You might want to check out Fali S. Nariman (e.g., Google search produces nearly 9,500 hits). Nariman was born in Rangoon, Burma in 1929 but moved with his family to India in advance of the Japanese invasion in 1940. He has had an extensive practice before the Supreme Court of India as an advocate in constitution and human rights cases. He has also been president of the Indian Bar Association, Solicitor General of India, and, over the course of the last 15 or so years, active in international commercial arbitration. Not bad for a fellow in his 81st year.
Nariman was chosen to give an “oration” by the trust created in honor of a leading judge in British colonial Jammu & Kashmir and NLU-Jodhpur was chosen as the venue. Nariman spoke to a conference hall packed with dignitary types (including a retired Chief Justice), faculty, students, and me. He demonstrated that he hasn’t lost his advocacy skills as he sharply but humorously skewered Indian judicial interference with arbitral awards while simultaneously affirming that parties have a right to choose their system of dispute resolution equal to the right to determine the other terms of their agreements.

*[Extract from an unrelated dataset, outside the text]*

["Si", 0.8333, 0.8333, 0.4754], ["Si", 0.6667, 1.0, 0.4754], ["Si", 0.8333, 0.3333, 0.4754], ["Si", 0.0, 0.6667, 0.4754], ["Si", 0.0, 0.1667, 0.4754], ["C", 0.1667, 0.6667, 0.462], ["C", 0.3333, 0.0, 0.462], ["C", 0.1667, 0.1667, 0.462], ["C", 0.3333, 0.5, 0.462], ["C", 0.5, 0.8333, 0.462], ["C", 0.5, 0.3333, 0.462], ["C", 0.6667, 0.6667, 0.462], ["C", 0.8333, 0.0, 0.462], ["C", 0.6667, 0.1667, 0.462], ["C", 0.8333, 0.5, 0.462], ["C", 0.0, 0.8333, 0.462], ["C", 0.0, 0.3333, 0.462], ["Si", 0.1667, 0.6667, 0.4219], ["Si", 0.3333, 0.0, 0.4219], ["Si", 0.1667, 0.1667, 0.4219], ["Si", 0.3333, 0.5, 0.4219], ["Si", 0.5, 0.8333, 0.4219], ["Si", 0.5, 0.3333, 0.4219], ["Si", 0.6667, 0.6667, 0.4219], ["Si", 0.8333, 0.0, 0.4219], ["Si", 0.6667, 0.1667, 0.4219], ["Si", 0.8333, 0.5, 0.4219], ["Si", 0.0, 0.8333, 0.4219], ["Si", 0.0, 0.3333, 0.4219], ["C", 1.0, 0.5, 0.4086], ["C", 0.1667, 0.8333, 0.4086], ["C", 0.0, 0.0, 0.4086], ["C", 0.1667, 0.3333, 0.4086], ["C", 0.3333, 0.6667, 0.4086], ["C", 0.3333, 0.1667, 0.4086], ["C", 0.5, 0.5, 0.4086], ["C", 0.6667, 0.8333, 0.4086], ["C", 0.5, 1.0, 0.4086], ["C", 0.6667, 0.3333, 0.4086], ["C", 0.8333, 0.6667, 0.4086], ["C", 0.8333, 0.1667, 0.4086], ["Si", 1.0, 0.5, 0.3684], ["Si", 0.1667, 0.8333, 0.3684], ["Si", 0.0, 0.0, 0.3684], ["Si", 0.1667, 0.3333, 0.3684], ["Si", 0.3333, 0.6667, 0.3684], ["Si", 0.3333, 0.1667, 0.3684], ["Si", 0.5, 0.5, 0.3684], ["Si", 0.6667, 0.8333, 0.3684], ["Si", 0.5, 1.0, 0.3684], ["Si", 0.6667, 0.3333, 0.3684], ["Si", 0.8333, 0.6667, 0.3684], ["Si", 0.8333, 0.1667, 0.3684], ["C", 0.1667, 0.6667, 0.355], ["C", 0.3333, 0.0, 0.355], ["C", 0.1667, 0.1667, 0.355], ["C", 0.3333, 0.5, 0.355], ["C", 0.5, 0.8333, 0.355], ["C", 0.5, 0.3333, 0.355], ["C", 0.6667, 0.6667, 0.355], ["C", 0.8333, 0.0, 0.355], ["C", 0.6667, 0.1667, 0.355], ["C", 0.8333, 0.5, 0.355], ["C", 0.0, 0.8333, 0.355], ["C", 0.0, 0.3333, 0.355], ["H", 0.1667, 0.6667, 0.3322], ["H", 0.3333, 0.0, 0.3322], ["H", 0.1667, 0.1667, 0.3322], ["H", 0.3333, 0.5, 0.3322], ["H", 0.5, 0.8333, 0.3322], ["H", 0.5, 0.3333, 0.3322], ["H", 0.6667, 0.6667, 0.3322], ["H", 0.8333, 0.0, 0.3322], ["H", 0.6667, 0.1667, 0.3322], ["H", 0.8333, 0.5, 0.3322], ["H", 0.0, 0.8333, 0.3322], ["H", 0.0, 0.3333, 0.3322], ["Si", 0.9932, 0.4948, 0.0006], ["Si", 0.1649, 0.8309, 0.997], ["Si", 0.007, 0.0086, 0.999], ["Si", 0.1677, 0.3362, 0.9999], ["Si", 0.332, 0.6664, 0.9996], ["Si", 0.3368, 0.1689, 0.9969], ["Si", 0.5014, 0.5011, 0.9987], ["Si", 0.6716, 0.8383, 0.9969], ["Si", 0.4992, 0.9953, 0.9992], ["Si", 0.6688, 0.3309, 0.0007], ["Si", 0.8294, 0.6625, 0.9993], ["Si", 0.8355, 0.1667, 0.0102], ["C", 0.1634, 0.6646, 0.0124], ["C", 0.3328, 0.9984, 0.0115], ["C", 0.1714, 0.1708, 0.0129], ["C", 0.3347, 0.5011, 0.0129], ["C", 0.5014, 0.8321, 0.0126], ["C", 0.5023, 0.3339, 0.0124], ["C", 0.6668, 0.669, 0.0124], ["C", 0.8367, 0.0002, 0.0136], ["C", 0.6653, 0.1628, 0.0142], ["C", 0.8317, 0.4989, 0.0141], ["C", 0.9997, 0.8345, 0.0112], ["C", 0.0014, 0.3344, 0.0149], ["Si", 0.166, 0.6671, 0.0528], ["Si", 0.3324, 0.999, 0.0523], ["Si", 0.1685, 0.1674, 0.0529], ["Si", 0.3343, 0.5001, 0.053], ["Si", 0.4998, 0.8322, 0.0528], ["Si", 0.5001, 0.3338, 0.0527], ["Si", 0.666, 0.6669, 0.0526], ["Si", 0.8336, 0.9986, 0.0543], ["Si", 0.6652, 0.1656, 0.0547], ["Si", 0.8328, 0.5006, 0.0536], ["Si", 0.0006, 0.8337, 0.0523], ["Si", 0.0013, 0.3343, 0.055], ["C", 0.1667, 0.5, 0.0668], ["C", 0.3333, 0.8333, 0.0668], ["C", 0.1667, 1.0, 0.0668], ["C", 0.3333, 0.3333, 0.0668], ["C", 0.5, 0.6667, 0.0668], ["C", 0.5, 0.1667, 0.0668], ["C", 0.6667, 0.5, 0.0668], ["C", 0.8333, 0.8333, 0.0668], ["C", 0.6667, 1.0, 0.0668], ["C", 0.8333, 0.3333, 0.0668], ["C", 0.0, 0.6667, 0.0668], ["C", 0.0, 0.1667, 0.0668], ["Si", 0.1667, 0.5, 0.107], ["Si", 0.3333, 0.8333, 0.107], ["Si", 0.1667, 1.0, 0.107], ["Si", 0.3333, 0.3333, 0.107], ["Si", 0.5, 0.6667, 0.107], ["Si", 0.5, 0.1667, 0.107], ["Si", 0.6667, 0.5, 0.107], ["Si", 0.8333, 0.8333, 0.107], ["Si", 0.6667, 1.0, 0.107], ["Si", 0.8333, 0.3333, 0.107], ["Si", 0.0, 0.6667, 0.107], ["Si", 0.0, 0.1667, 0.107], ["C", 0.1667, 0.6667, 0.1204], ["C", 0.3333, 0.0, 0.1204], ["C", 0.1667, 0.1667, 0.1204], ["C", 0.3333, 0.5, 0.1204], ["C", 0.5, 0.8333, 0.1204], ["C", 0.5, 0.3333, 0.1204], ["C", 0.6667, 0.6667, 0.1204], ["C", 0.8333, 0.0, 0.1204], ["C", 0.6667, 0.1667, 0.1204], ["C", 0.8333, 0.5, 0.1204], ["C", 0.0, 0.8333, 0.1204], ["C", 0.0, 0.3333, 0.1204], ["Si", 0.1667, 0.6667, 0.1605], ["Si", 0.3333, 0.0, 0.1605], ["Si", 0.1667, 0.1667, 0.1605], ["Si", 0.3333, 0.5, 0.1605], ["Si", 0.5, 0.8333, 0.1605], ["Si", 0.5, 0.3333, 0.1605], ["Si", 0.6667, 0.6667, 0.1605], ["Si", 0.8333, 0.0, 0.1605], ["Si", 0.6667, 0.1667, 0.1605], ["Si", 0.8333, 0.5, 0.1605], ["Si", 0.0, 0.8333, 0.1605], ["Si", 0.0, 0.3333, 0.1605], ["C", 1.0, 0.5, 0.1738], ["C", 0.1667, 0.8333, 0.1738], ["C", 0.0, 0.0, 0.1738], ["C", 0.1667, 0.3333, 0.1738], ["C", 0.3333, 0.6667, 0.1738], ["C", 0.3333, 0.1667, 0.1738], ["C", 0.5, 0.5, 0.1738], ["C", 0.6667, 0.8333, 0.1738], ["C", 0.5, 1.0, 0.1738], ["C", 0.6667, 0.3333, 0.1738], ["C", 0.8333, 0.6667, 0.1738], ["C", 0.8333, 0.1667, 0.1738], ["Si", 1.0, 0.5, 0.214], ["Si", 0.1667, 0.8333, 0.214], ["Si", 0.0, 0.0, 0.214], ["Si", 0.1667, 0.3333, 0.214], ["Si", 0.3333, 0.6667, 0.214], ["Si", 0.3333, 0.1667, 0.214], ["Si", 0.5, 0.5, 0.214], ["Si", 0.6667, 0.8333, 0.214], ["Si", 0.5, 1.0, 0.214], ["Si", 0.6667, 0.3333, 0.214], ["Si", 0.8333, 0.6667, 0.214], ["Si", 0.8333, 0.1667, 0.214], ["C", 0.1667, 0.6667, 0.2274], ["C", 0.3333, 0.0, 0.2274], ["C", 0.1667, 0.1667, 0.2274], ["C", 0.3333, 0.5, 0.2274], ["C", 0.5, 0.8333, 0.2274], ["C", 0.5, 0.3333, 0.2274], ["C", 0.6667, 0.6667, 0.2274], ["C", 0.8333, 0.0, 0.2274], ["C", 0.6667, 0.1667, 0.2274], ["C", 0.8333, 0.5, 0.2274], ["C", 0.0, 0.8333, 0.2274], ["C", 0.0, 0.3333, 0.2274], ["H", 0.1667, 0.6667, 0.2502], ["H", 0.3333, 0.0, 0.2502], ["H", 0.1667, 0.1667, 0.2502], ["H", 0.3333, 0.5, 0.2502], ["H", 0.5, 0.8333, 0.2502], ["H", 0.5, 0.3333, 0.2502], ["H", 0.6667, 0.6667, 0.2502], ["H", 0.8333, 0.0, 0.2502], ["H", 0.6667, 0.1667, 0.2502], ["H", 0.8333, 0.5, 0.2502], ["H", 0.0, 0.8333, 0.2502], ["H", 0.0, 0.3333, 0.2502], ["La", 0.593, 0.8028, 0.7198], ["O", 0.9728, 0.4648, 0.9666], ["La", 0.7536, 0.1301, 0.9412], ["N", 0.2029, 0.2791, 0.8432], ["O", 0.0367, 0.5586, 0.6155], ["O", 0.1609, 0.8218, 0.9617], ["La", 0.0064, 0.1336, 0.7119], ["O", 0.5148, 0.0015, 0.9645], ["O", 0.2022, 0.7054, 0.6779], ["N", 0.3568, 0.6156, 0.7371], ["O", 0.7051, 0.7151, 0.9024], ["O", 0.6287, 0.4862, 0.8483], ["O", 0.488, 0.6839, 0.8348], ["O", 0.8699, 0.8562, 0.8423], ["O", 0.4318, 0.3501, 0.9044], ["La", 0.9451, 0.3539, 0.6444], ["La", 0.8915, 0.3888, 0.7992], ["N", 0.8514, 0.1746, 0.6815], ["O", 0.3587, 0.8256, 0.7996], ["O", 0.3399, 0.1321, 0.6156], ["La", 0.684, 0.6633, 0.815], ["O", 0.5032, 0.505, 0.9637], ["O", 0.1473, 0.3299, 0.6205], ["O", 0.0116, 0.0305, 0.9646], ["O", 0.8446, 0.3839, 0.7407], ["La", 0.3726, 0.8417, 0.8513], ["O", 0.8275, 0.15, 0.7946], ["La", 0.6443, 0.4345, 0.9329], ["O", 0.4502, 0.2422, 0.7526], ["N", 0.0408, 0.9528, 0.6824], ["La", 0.0179, 0.3065, 0.87], ["N", 0.5109, 0.9234, 0.6761], ["La", 0.9046, 0.7566, 0.7151], ["O", 0.4932, 0.4892, 0.7853], ["O", 0.8193, 0.6449, 0.9648], ["N", 0.8846, 0.1102, 0.9007], ["La", 0.7153, 0.9103, 0.8731], ["La", 0.1214, 0.5938, 0.9341], ["La", 0.8027, 0.9473, 0.6499], ["O", 0.8822, 0.5875, 0.6751], ["N", 0.8466, 0.9177, 0.742], ["La", 0.3637, 0.022, 0.9314], ["O", 0.012, 0.9996, 0.6198], ["O", 0.6106, 0.0261, 0.8432], ["O", 0.6216, 0.8289, 0.616], ["O", 0.1451, 0.992, 0.9054], ["O", 0.121, 0.7751, 0.8439], ["O", 0.1568, 0.0155, 0.7993], ["La", 0.8927, 0.6307, 0.8646], ["O", 0.6348, 0.7297, 0.6736], ["N", 0.6941, 0.342, 0.6231], ["La", 0.1375, 0.0239, 0.8558], ["O", 0.1523, 0.3471, 0.9659], ["La", 0.5804, 0.0401, 0.7883], ["La", 0.6493, 0.502, 0.6545], ["N", 0.4531, 0.1845, 0.6779], ["La", 0.3318, 0.9419, 0.7047], ["La", 0.4099, 0.7139, 0.6529], ["O", 0.4764, 0.8337, 0.8961], ["La", 0.2014, 0.2356, 0.9316], ["La", 0.1139, 0.5561, 0.725], ["La", 0.3738, 0.2369, 0.8008], ["La", 0.6136, 0.2385, 0.8604], ["La", 0.2251, 0.1878, 0.6513], ["O", 0.858, 0.6075, 0.7934], ["La", 0.4047, 0.4732, 0.8684], ["O", 0.3257, 0.6681, 0.9648], ["N", 0.3339, 0.8338, 0.6057], ["La", 0.3722, 0.392, 0.7269], ["O", 0.8774, 0.4058, 0.8495], ["O", 0.5507, 0.0012, 0.7376], ["O", 0.2135, 0.3294, 0.6891], ["O", 0.6789, 0.3093, 0.9668], ["O", 0.486, 0.4922, 0.6203], ["N", 0.3404, 0.1722, 0.9608], ["La", 0.5289, 0.1028, 0.6393], ["La", 0.9175, 0.838, 0.9338], ["La", 0.335, 0.5922, 0.7877], ["O", 0.6204, 0.1995, 0.9102], ["La", 0.0484, 0.7579, 0.646], ["La", 0.6754, 0.4464, 0.758], ["La", 0.9765, 0.0628, 0.7834], ["O", 0.8161, 0.1425, 0.6185], ["O", 0.8276, 0.6757, 0.6195], ["O", 0.2015, 0.4645, 0.8991], ["O", 0.1089, 0.5521, 0.7783], ["O", 0.1165, 0.7708, 0.7369], ["O", 0.6354, 0.5611, 0.7209], ["La", 0.513, 0.699, 0.9343], ["O", 0.6252, 0.2677, 0.8012], ["N", 0.695, 0.8663, 0.961], ["La", 0.1175, 0.7829, 0.7899], ["O", 0.926, 0.5989, 0.9093], ["La", 0.6826, 0.1993, 0.7079], ["O", 0.1467, 0.251, 0.7549], ["O", 0.3779, 0.0875, 0.8454]]}, "definitions": "The barrier for holes is the channel's valence edge less the insulator's, and that for electrons is the insulator's conduction edge less the channel's. By our own rule, the glass's valence edge passes over one filled level for every 20 anions, which in oxides usually puts it 0.2 to 0.7 eV under the highest, and with nitrogen can put it further. Its conduction edge passes over up to as many empty levels that are spread over fewer than ten atoms.", "run_times": ["r²SCAN and HSE06 on the channel's crystal (8 atoms): 8 s on 16 vCPUs (Intel Xeon).", "melt, quench and vibrations of the glass with PET-MAD, 6 runs (92 atoms): 1,346 to 2,414 s each on 4 vCPUs (AMD EPYC).", "r²SCAN relaxation of the glass in the DFT code, 6 runs (92 atoms): 142 to 926 s each on 16 vCPUs (AMD EPYC, Intel Xeon).", "levels of the glass in the DFT code, once with HSE06 and twice with dielectric-dependent PBE0, 6 runs (92 atoms): 283 to 610 s each on 16 vCPUs (AMD EPYC, Intel Xeon).", "melt and quench of the insulator on the channel with PET-MAD, 10 runs (264 atoms): 1,027 to 1,614 s each on 16 vCPUs (AMD EPYC).", "r²SCAN relaxation of the stack in the DFT code, 10 runs (360 atoms): 288 to 1,242 s each on 16 vCPUs (AMD EPYC, Intel Xeon)."]}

What later struck me about Nariman’s oration, in addition to his deft mix of story, piquant humor, law, and logic that entertained such an avowed non-lawyer as my wife, was the seriousness of his argument. Back in the U.S. we regularly hear the plaintive cries for the restoration of a sense of professionalism in the Bar. But a return to professionalism as generally understood by its advocates would involve two unlikely changes in the mindset of American lawyers: restoration of belief in transcendent justice and rejection of use of law as an instrumental tool (of political, economic, or group gain, take your pick).
In 2007 my colleague Mike Schutt published Redeeming Law: Christian Calling and the Legal Profession. Among the many good points he raised, Mike observed how throughout the course of the twentieth century legal instrumentalism, the use of law to achieve social ends, replaced the classical understanding of law as transcendent and natural. This transition has robbed many practitioners of a source of meaning in law beyond manipulative service for the highest paying client. No wonder bar associations decry the decline in professionalism but seem powerless to do anything about it. Fali Nariman was thus a refreshing reminder of what the best of the legal profession has to offer.